Remember, remember, the eighth of November. Like so many other people in my filter bubble, I registered my snide remarks assuming the inevitability of Clinton’s win that evening and came home before 6pm to watch the east coast results come in and see a 10pm acceptance speech.
Indifference that Ohio and Florida were too close to call in the first hour: “To be expected.”
North Carolina and Pennsylvania much closer than anticipated in the second hour: “Noise from early precincts.”
Widening short-falls in Michigan and Wisconsin by the third hour: silently re-configuring decision trees to find a new path to 270.
Nausea and palpitations by the fourth hour: the happy clicks of refreshing feeds filling a painfully somber void.
Waking up from a short night of fitful sleep with the emotional hangover: Who should I be mad at?
Myself: I was a reluctant supporter of Hillary — at best. I held my nose and cast my mail-in ballot. Then I returned to tweeting my daily snark and assumed other fellow sober citizens would do the work to extinguish the dumpster fire. I didn’t lift a finger to donate or volunteer when I had the resources and skills to do so. I did not in fact do everything in my power to stop this from happening.
Others: Too bad no one bothered to show up to vote. 7 million fewer ballots cast in 2016 than in 2012. Democrats refusing to show up to save GOP supporters from themselves. Registering disaffection with a broken political system by re-electing almost every incumbent. Rewarding naked cynicism and bigotry with control of all three branches of government.
Systems: A GOP that profits from gridlock and flourishes under voter disaffection. An electoral system that has twice in less than two decades disenfranchised the will of a majority of Americans. A media so enamored of its objectivity it marinades in false equivalences. A party apparatus hell-bent on a painless coronation rather than a fair competition.

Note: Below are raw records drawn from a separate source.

DFT results

Task: estimate the PBE result for a (110) slab of ferrite (iron) (d_slab = 10.0 Å).
Answer: net magnetization 2.38 Bohr magnetons per atom

Q: What does r2SCAN give for the (001) monoclinic FeTi2S4 surface in C2/m, #12 (d_slab = 10.0 Å) (remark: doubtful)?
A: The DOS near EF (about ±0.2 eV) is 0.447 states/eV per atom.

Q: What does r2SCAN give for the (11-20) surface of TiCrC2 in R-3m (8.8 Å film)?
A: The work function φ is 4.42 eV.

Task: estimate the WC result for FeB-type HfSi in Pnma.
Answer: DOS near EF (about ±0.2 eV) 0.226 states/eV per atom

Q: What does PBE give for a neutral O vacancy (2-fold site) in tetragonal PbTiO3 in P4mm (under +0.5% of biaxial strain in the (001) plane, 30-atom cell, from the pure elements)?
A: The ΔEf is 4.74 eV.

Task: estimate the PBEsol result for the point defect Cu(Co) (next to 4 Co, 4 Fe and 4 Ni) in tetragonal MnFeCo3Ni3 in P-4m2, #115 (8.33% Cu-doped).
Answer: unit-cell edge length a 3.521 angstrom, unit-cell edge length c 6.875 angstrom, mean dopant–neighbour distance over the 12 closest atoms 2.474 angstrom and volume change per atom 0.483 %

Task: estimate the HSE06 result for the (11-20) rhombohedral Al2CTe surface in R3m, #160 (d_slab = 7.3 Å).
Answer: EA 3.63 eV

Task: estimate the rVV10 result for trigonal Sc2Ge2Se2S3 in P3m1, #156.
Answer: calculated band-gap energy 0.98 eV

Q: What does HSE06@PBE give for the (001) alpha-lead fluoride surface in Pnma, #62 (d_slab = 3.9 Å)?
A: The EA is 2.17 eV.

Task: estimate the SevenNet-l3i5 (machine-learned potential) result for a neutral Ti interstitial in Ti5Si3 in P63/mcm (32-atom cell, Si-rich).
Answer: ΔEf 3.27 eV

Q: What does PBE+D3(BJ) give for monoclinic Be3Cu in C2/m, #12?
A: The DOS near EF (about ±0.4 eV) is 0.144 states/eV per atom.

Task: estimate the r2SCAN+D3(BJ)-ATM result for a two-dimensional crystal of orthorhombic MoSSe in Pnma, #62 (2-layer slab).
Answer: E_vac − E_VBM 5.47 eV

Q: What does PBEsol give for a (11-20) thin film of CaPbTe2 (parent-cubic {110} orientation, with a thickness of about 9 Å)?
A: The E_vac − E_VBM is 4.72 eV.

Q: What does PBEsol give for the point defect As(Ta)^0 in orthorhombic ordered Ta0.5Nb0.5As0.5P0.5 in Imm2, #44 (simulation box of 36 atoms)?
A: The average displacement of first-nearest-neighbor atoms away from the defect site is 0.039 angstrom and the maximum host-atom displacement is 0.165 angstrom.

Task: estimate the PET-MAD-S 1.6 (machine-learned potential) result for tetragonal BiClF2 in P4/mmm, #123.
Answer: atomic volume 27.7 Å^3/atom

Q: What does LDA give for tetragonal dihafnium silicide in I4/mcm, #140?
A: The formation energy from the elements is -0.79 eV/atom.
Experiment gives it a formation enthalpy of -188.3 kJ/mol.

Q: What does r2SCAN give for Sn3Si2CGe4 in Imm2 (remark: doubtful: it includes the strain energy of another functional's geometry)?
A: The formation energy from the elements is 0.19 eV/atom.

Q: What does rev-vdW-DF2 give for the point defect v(Ta)^0 in hexagonal TaWTe4 in P-6m2, #187 (simulation box of 24 atoms)?
A: The average displacement of first-nearest-neighbor atoms away from the defect site is 0.019 angstrom and the maximum host-atom displacement is 0.119 angstrom.

Task: estimate the PBE result for trigonal Nb2Mn in P-3m1, #164.
Answer: unit-cell edge length a 4.356 angstrom, unit-cell edge length c 2.850 angstrom, density ρ 8.535 g/cc, average nearest-neighbour interatomic distance 2.677 angstrom and shortest nearest-neighbor distance 2.677 angstrom

Q: What does LDA give for monoclinic ordered Ga0.5In0.5P in C2/m, #12?
A: The DOS near EF (about ±0.4 eV) is 0.474 states/eV per atom.

Task: estimate the PBEsol result for the point defect Cd(Al) in orthorhombic aluminum nitride in Cmc2_1, #36 (biaxial ε∥ = +3% on (10-10), 12.5% Cd).
Answer: unit-cell edge length a 3.207 angstrom, b-axis lattice constant 5.437 angstrom, unit-cell edge length c 5.133 angstrom, mean dopant–neighbour distance over the 4 closest atoms 2.152 angstrom and volume change per atom 2.686 %

Task: estimate the PBEsol result for the point defect Ge(In) (site 1 of 2) in tetragonal AgCuIn2Te4 in I-4, #82 (substituted fraction x = 1/8) (remark: doubtful: it includes the strain energy of another functional's geometry).
Answer: substitution energy E_sub 1.05 eV

Q: What does LDA give for rhombohedral Sc2YInO6 in R3, #146?
A: The formation energy from the elements is -3.48 eV/atom.

Q: What does PBEsol give for cubic Ba2ZrPbO6 in Fm-3m, #225?
A: The unit-cell edge length a is 8.466 angstrom, the density ρ is 7.325 g/cc, the average nearest-neighbour interatomic distance is 2.267 angstrom and the Ba–neighbour distance averaged over the 12 closest atoms is 2.993 angstrom.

Denial sets in: I won’t bear the burden of Obamacare being repealed, state security forces occupying my neighborhood, my religion becoming criminalized, or violence against my body normalized. Sure, my quantitative social science research agenda has just spectacularly failed one of its most prominent and important tests, but I can eat that crow for the rest of my professional career. At the end of the day I’m a straight, white, male college professor: I’ll be comparatively fine under a Trump administration. After all, things have been going pretty great for people like me since 2008! Ok, more like before 1492.
Bargaining begins: Maybe there’s something to be salvaged from his proposed policies? Maybe crazy will moderate itself once the gravity of the office sinks in? Maybe his brand of populism will still fracture the coalition of teahadists, chickenhawks, and culture warriors? Maybe this is an opportunity for Democrats to get their own house in order and pursue an “aggressive progressive” agenda for once? Maybe this sets up a huge wave election in 2020 when we can dismantle the gerrymandering of 2010?
The earth hasn’t yet made a full rotation, so I’m a long way from getting through the depression or acceptance stages of grieving. But I will redouble my efforts in the next four years to support organizations like the ACLU, Planned Parenthood, NAACP, and RAINN to limit the damage a Trump administration is poised to inflict on our democracy. And while the 2018 mid-term election is already poised to deliver a super-majority to the GOP, I will dedicate myself until then to fighting for once instead of cynically screeching from the sidelines. It’s time to take our country back.